Hypothesis (g): Environmental CSR announcements of pulp and paper companies affect the forestry and paper sector index on the event day

Hypothesis (h): Social CSR announcements of pulp and paper companies affect the forestry and paper sector index on the event day.

Hypothesis (i): Governance CSR announcements of pulp and paper companies affect the forestry and paper sector index on the event day.

3.4 Hypothesis – Good/Bad CSR news

Hypothesis (j): Good CSR announcements have an impact on the forestry and paper sector index on the event day.

Hypothesis (k): Bad CSR announcements affect the forestry and paper sector index on the event day.

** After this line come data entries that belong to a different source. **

In the lab, RbC2N3 (Pbcm) shows a volume of 18.06 Å³/atom (diffraction). When RbC2N3 (Pbcm) is calculated with PET-MAD-S 1.6 (machine-learned potential), the volume per atom is 18.0 Å3/atom.

When MoW (Imma) is calculated with DFT (PBEsol), the cell parameter a is 3.145 Å, the lattice parameter b is 4.447 Å, the c-axis length is 8.885 Å, the mass density is 14.96 g/cm^3, the mean NN distance is 2.720 Å and the separation of the closest pair of atoms is 2.720 Å.

We ran DFT (PBEsol) on P substituting for C in Si3CGe2 (I-4m2) (1 in 5) and found that its cell parameter a is 3.685 Å, its c-axis length is 15.50 Å, its average bond length at the dopant site (4 nearest neighbors) is 2.423 Å and its relative variation of the volume per atom is 3.457 %.

We ran RPBE on VMnO4 (Cmmm) and found that its formation enthalpy is -1.96 eV per atom.

When the Al2In2Sr(100) surface (Imm2) (d_slab = 4.7 Å) is calculated with DFT (PBE), the work function is 3.84 eV.

We ran DFT (r2SCAN) on ZnCa3F8 (Pm-3m) and found that its directionally averaged hole effective mass (harmonic mean) is 3.049 m0.

We ran DFT (PBEsol) on a neutral P vacancy in zinc-blende InP (F-43m) (32-atom cell) (remark: doubtful) and found that its total magnetization of the cell is 0.311 μB and its largest atomic spin magnetic moment is 0.013 μB.

We ran SevenNet-0 (machine-learned potential) on neutral interstitial Cd (Cd_i) in Cd4Te3Se (P-43m) (32-atom supercell, referenced to the pure elements) and found that its energy of formation is 0.77 eV.

When a neutral Cu-on-Al antisite (next to 12 Al) in CuAl7 (Cmmm) (32-atom cell, Cu-rich) is calculated with DFT (PBE), the energy of formation is -0.08 eV.

We ran DFT (PBE) on a two-dimensional (2D) nanosheet of ZrHfS4 (P2/m) (number of layers: 2) and found that its electron affinity (EA) is 5.39 eV.

When an Al-for-Cd substitution (AlCd) (next to 1 S and 3 Te) in Cd2STe (P3m1) (5.56% Al-doped) is calculated with PBE+D3(BJ), the calculated largest energy gap near the Fermi level is 0.266 eV and the calculated HOMO-LUMO energy gap ΔEHL is 0.000 eV.

When ZrHfSe3Te (Pm) is calculated with r²SCAN+rVV10, the calculated band gap Eg is 0.00 eV.

We ran DFT (PBE) on Al2NiCo (Cmcm) and found that its N(E) within ~0.2 eV of EF is 0.670 states/eV per atom, its spin polarization near EF is -11.93 % and its largest atomic spin magnetic moment is 0.319 μB.

We ran PBE+D3(BJ) on a P-for-Se substitution (PSe) in a sheet of Al2SeS (site fraction 1/9) and found that its largest atomic spin magnetic moment is 0.184 μB.

We ran PBE0@PBE on the (010) surface of Zn4S3Se (Cm) (7.7 Å film) and found that its calculated band gap Eg is 4.44 eV.

Measurements on bulk Ga2O3 (α (corundum), R-3c) find a smallest direct gap of 5.3 eV. When the alpha-Ga2O3(0001) surface (R-3c) (d_slab = 9.1 Å) is calculated with PBE0@PBE, the calculated lowest direct band-gap energy E_dir is 5.073 eV.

Simulation summary

Calculations on Y<sub>3</sub>NbRu<sub>4</sub> (P4/mmm) with DFT (PBEsol) (remark: without LO-TO splitting) yield a top zone-centre optical mode of 257 cm-1.
Calculations on HfAuAl (P-6m2) with PET-OMat-S (machine-learned potential) (remark: without LO-TO splitting) yield a top zone-centre optical mode of 317 cm-1.
With DFT (PBEsol), we obtain for Ba<sub>4</sub>BiI<sub>5</sub> (Immm) (remark: without LO-TO splitting) a top zone-centre optical mode of 115 cm-1.
Calculations on Sb6STe8 (Cm) with rVV10 (remark: without LO-TO splitting) yield a top zone-centre optical mode of 197 cm-1.
With DFT (PBEsol), we obtain for Ni<sub>3</sub>Cu<sub>2</sub>Ga (P-3m1) (remark: without LO-TO splitting) a top zone-centre optical mode of 271 cm-1.
Calculations on CsPtF<sub>6</sub> (R-3m) with PET-MAD-S 1.6 (machine-learned potential) (remark: without LO-TO splitting) yield a top zone-centre optical mode of 625 cm-1. Measurements on CsPtF6 (R-3) find a highest zone-centre phonon of 636 cm⁻¹ (Raman).
Calculations on MgPdGa (I4mm) with MACE-MPA-0 (machine-learned potential) (remark: without LO-TO splitting) yield a top zone-centre optical mode of 262 cm-1.
With SevenNet-l3i5 (machine-learned potential), we obtain for ordered In<sub>0.5</sub>Ga<sub>0.5</sub>As<sub>0.75</sub>Sb<sub>0.25</sub> (Cm) (remark: without LO-TO splitting) a top zone-centre optical mode of 206 cm-1.
Calculations on Sc<sub>3</sub>PtGa<sub>2</sub>Al<sub>3</sub> (P-62m) with DFT (PBEsol) (remark: without LO-TO splitting) yield a top zone-centre optical mode of 372 cm-1.
With SevenNet-0 (machine-learned potential), we obtain for YZn<sub>2</sub>Ga<sub>2</sub> (P4/nmm) (remark: without LO-TO splitting) a top zone-centre optical mode of 239 cm-1.
Calculations on HfTi<sub>2</sub>Al<sub>2</sub> (P4/mbm) with MACE-MPA-0 (machine-learned potential) (remark: without LO-TO splitting) yield a top zone-centre optical mode of 384 cm-1.
Calculations on Au<sub>6</sub>CuSn<sub>12</sub> (R-3) with DFT (PBEsol) (remark: without LO-TO splitting) yield a top zone-centre optical mode of 192 cm-1.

monoclinic Hf0.5Zr0.5O2, space group P21/c, doped with yttrium (6.25% of cation sites) and containing 1.56% compensating oxygen vacancies (ε_xx = ε_yy = -3% referred to the polar phase's (001) plane, this phase's own lowest-energy orientation, one SQS realization, Hf15Zr15Y2O63) was studied in r²SCAN+rVV10 (remark: not checked against measurements), where its mean static relative permittivity at constant strain equals 17.1, its static ε^S_33 in the film frame, long axis along the normal and twofold axis in the plane equals 15.1, its ⟨ε_∞⟩ equals 4.69, its smallest eigenvalue of the static ε_r tensor at zero strain change equals 14.9, its median principal value of the static relative permittivity tensor, constant strain equals 17.8 and its highest principal static relative permittivity at constant strain equals 18.7.
Within r²SCAN+rVV10 with PBEsol's Born charges and ε∞, rutile TiO2 with 2 Al_Ti and 1 V_O per 8-f.u. cell (lowest-energy configuration found, (110) film coherently strained to IrO2, space group Cm, ideal rutile axes with a ≤ b, single domain at 0 K and constant strain) (remark: this method missed its lab check; the cell is polar, so this may be a frozen ferroelectric's response; undoped rutile TiO2 comes out much too soft) is found to have an average static dielectric constant of 35.7, a static ε_r perpendicular to the film surface of 31.4, a static relative permittivity along the a axis of 34.6, a static relative permittivity along the b axis of 34.6 and a c-axis static dielectric constant of 37.9.
Mg-doped polar orthorhombic ZrO2 (Pca2₁) with Mg on 3.12% of cation sites and charge-compensating vacancies on 1.56% of O sites ((111) film, +1% biaxial strain, one Zr31MgO63 SQS) was studied in PBEsol (remark: not checked against measurements), where its mean static relative permittivity at constant strain equals 27.5, its clamped out-of-plane dielectric constant of the film (static) equals 27.2, its ⟨ε_∞⟩ equals 5.42, its long-axis (a) static dielectric constant, strain-clamped equals 22.9, its ε_22(0), electronic plus ionic, at fixed strain equals 29.8 and its ε_cc(0) at fixed strain, c being the polar axis equals 29.7.
m-phase ZrO2 (P21/c) with a silicon content of 6.25% of all cations (ε_xx = ε_yy = 0% referred to the polar phase's (001) plane, this phase's own lowest-energy orientation, one SQS realization, Zr30Si2O64) was studied in LDA (remark: not checked against measurements), where its mean static relative permittivity at constant strain equals 18.8, its static ε^S_33 in the film frame, long axis along the normal and twofold axis in the plane equals 16.8, its ⟨ε_∞⟩ equals 5.15, its smallest eigenvalue of the static ε_r tensor at zero strain change equals 16.5, its median principal value of the static relative permittivity tensor, constant strain equals 18.1 and its highest principal static relative permittivity at constant strain equals 21.7.
Within HSE06, tetragonal P42/nmc HfO2 with Sc and Ta substituting 12.5% and 12.5% of the cations, respectively (fully relaxed, single Hf24Sc4Ta4O64 SQS) (remark: the same calculation in r2SCAN+rVV10 missed its lab check; the tetragonal cell is distorted, and is tetragonal only on average) is found to have a mean static relative permittivity at constant strain of 34.4, a smallest eigenvalue of the static ε_r tensor at zero strain change of 17.9, a median principal value of the static relative permittivity tensor, constant strain of 38.6 and a highest principal static relative permittivity at constant strain of 46.9.
Within PBEsol, tetragonal (P42/nmc) HfO2 with Y on 12.5% of the cation sites and compensating vacancies on 3.12% of the O sites, with the dopants clustered on neighbouring sites (unstrained Hf28Y4O62 supercell) (remark: the same calculation in r2SCAN+rVV10 missed its lab check; the tetragonal cell is distorted, and is tetragonal only on average; the cell is held, and may deform if free; linear only in small fields; functionals disagree widely) is found to have a mean static relative permittivity at constant strain of 31.8, a smallest eigenvalue of the static ε_r tensor at zero strain change of 21.1, a median principal value of the static relative permittivity tensor, constant strain of 33.2 and a highest principal static relative permittivity at constant strain of 41.1.
Within PBEsol, rutile TiO2 with 2 Al for Ti and 1 O vacancy in 8 formula units (lowest arrangement found, (001) film at +1% biaxial strain, space group Cm, the ideal rutile cell's axes a ≤ b, single domain at 0 K and fixed strain) (remark: the same calculation in r2SCAN+rVV10 missed its lab check; undoped rutile TiO2 comes out much too soft) is found to have an average static dielectric constant of 46.4, a static ε_r perpendicular to the film surface of 81.8, a static relative permittivity along the a axis of 28.6, a static relative permittivity along the b axis of 28.6 and a c-axis static dielectric constant of 81.9.
monoclinic Hf0.5Zr0.5O2, space group P21/c, doped with barium (3.12% of cation sites) and containing 1.56% compensating oxygen vacancies (ε_xx = ε_yy = +2% referred to the polar phase's (001) plane, this phase's own lowest-energy orientation, one SQS realization, Zr16Hf15BaO63) was studied in r²SCAN (remark: not checked against measurements), where its mean static relative permittivity at constant strain equals 19.3, its out-of-plane static dielectric constant at constant strain, long and twofold axes lying in the film plane equals 21.4, its ⟨ε_∞⟩ equals 4.67, its smallest eigenvalue of the static ε_r tensor at zero strain change equals 16.4, its median principal value of the static relative permittivity tensor, constant strain equals 19.9 and its highest principal static relative permittivity at constant strain equals 21.5.
Within LDA, a superlattice built from repeated rutile TiO2/SiO2 (110) bilayers (3 and 1 cation planes in turn, stress-free, space group Pmmm, the ideal rutile cell's axes a ≤ b, single domain at 0 K and fixed strain) (remark: the same calculation in r2SCAN+rVV10 missed its lab check; functionals give different space groups; undoped rutile TiO2 comes out much too soft) is found to have an average static dielectric constant of 158, a zero-frequency relative permittivity along the layer normal of 42.0, a static relative permittivity along the a axis of 95.1, a static relative permittivity along the b axis of 95.1 and a c-axis static dielectric constant of 283.
Ba-doped polar orthorhombic HfO2 (Pca2₁) with Ba on 3.12% of cation sites and charge-compensating vacancies on 1.56% of O sites ((111) film, +1% biaxial strain, one Hf31BaO63 SQS) was studied in LDA (remark: not checked against measurements), where its mean static relative permittivity at constant strain equals 22.2, its clamped out-of-plane dielectric constant of the film (static) equals 21.5, its ⟨ε_∞⟩ equals 5.13, its long-axis (a) static dielectric constant, strain-clamped equals 20.0, its ε_22(0), electronic plus ionic, at fixed strain equals 23.8 and its ε_cc(0) at fixed strain, c being the polar axis equals 22.6.
Within r²SCAN, Sr-doped polar orthorhombic HfO2 (Pca2₁) with Sr on 3.12% of cation sites and charge-compensating vacancies on 1.56% of O sites ((001) film, -1% biaxial strain, one Hf31SrO63 SQS) (remark: not checked against measurements) is found to have a mean static relative permittivity at constant strain of 20.8, a clamped out-of-plane dielectric constant of the film (static) of 22.0, a ⟨ε_∞⟩ of 4.66, a long-axis (a) static dielectric constant, strain-clamped of 18.7, an ε_22(0), electronic plus ionic, at fixed strain of 21.7 and an ε_cc(0) at fixed strain, c being the polar axis of 22.0.
tetragonal (P42/nmc) Hf0.5Zr0.5O2 with Y on 6.25% of the cation sites, Sc on 6.25% of the cation sites and compensating vacancies on 3.12% of the O sites (stress-free, one quasi-random Hf14Zr14Y2Sc2O62 cell) was studied in LDA (remark: the same calculation in r2SCAN+rVV10 missed its lab check), where its mean static relative permittivity at constant strain equals 31.9, its smallest eigenvalue of the static ε_r tensor at zero strain change equals 22.7, its median principal value of the static relative permittivity tensor, constant strain equals 34.7 and its highest principal static relative permittivity at constant strain equals 38.4.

In all, there are 14 hypotheses to be tested in this study. The abnormal returns of all the hypotheses will be examined, and then the reaction of the market will be determined on the event day as well as the different length of periods preceding and following the event day. This is done by also calculating the cumulative abnormal returns of the news effect. If the null hypothesis is accepted, this means that the market is of semi-strong form and that new information is instantly incorporated into the prices (Fama, 1972). Therefore, there shouldn't be any cumulative abnormal returns, but if the null hypothesis is rejected, then the opposite is true. Based on this the CAAR hypothesis is that all the test that will be conducted will have no cumulative abnormal returns.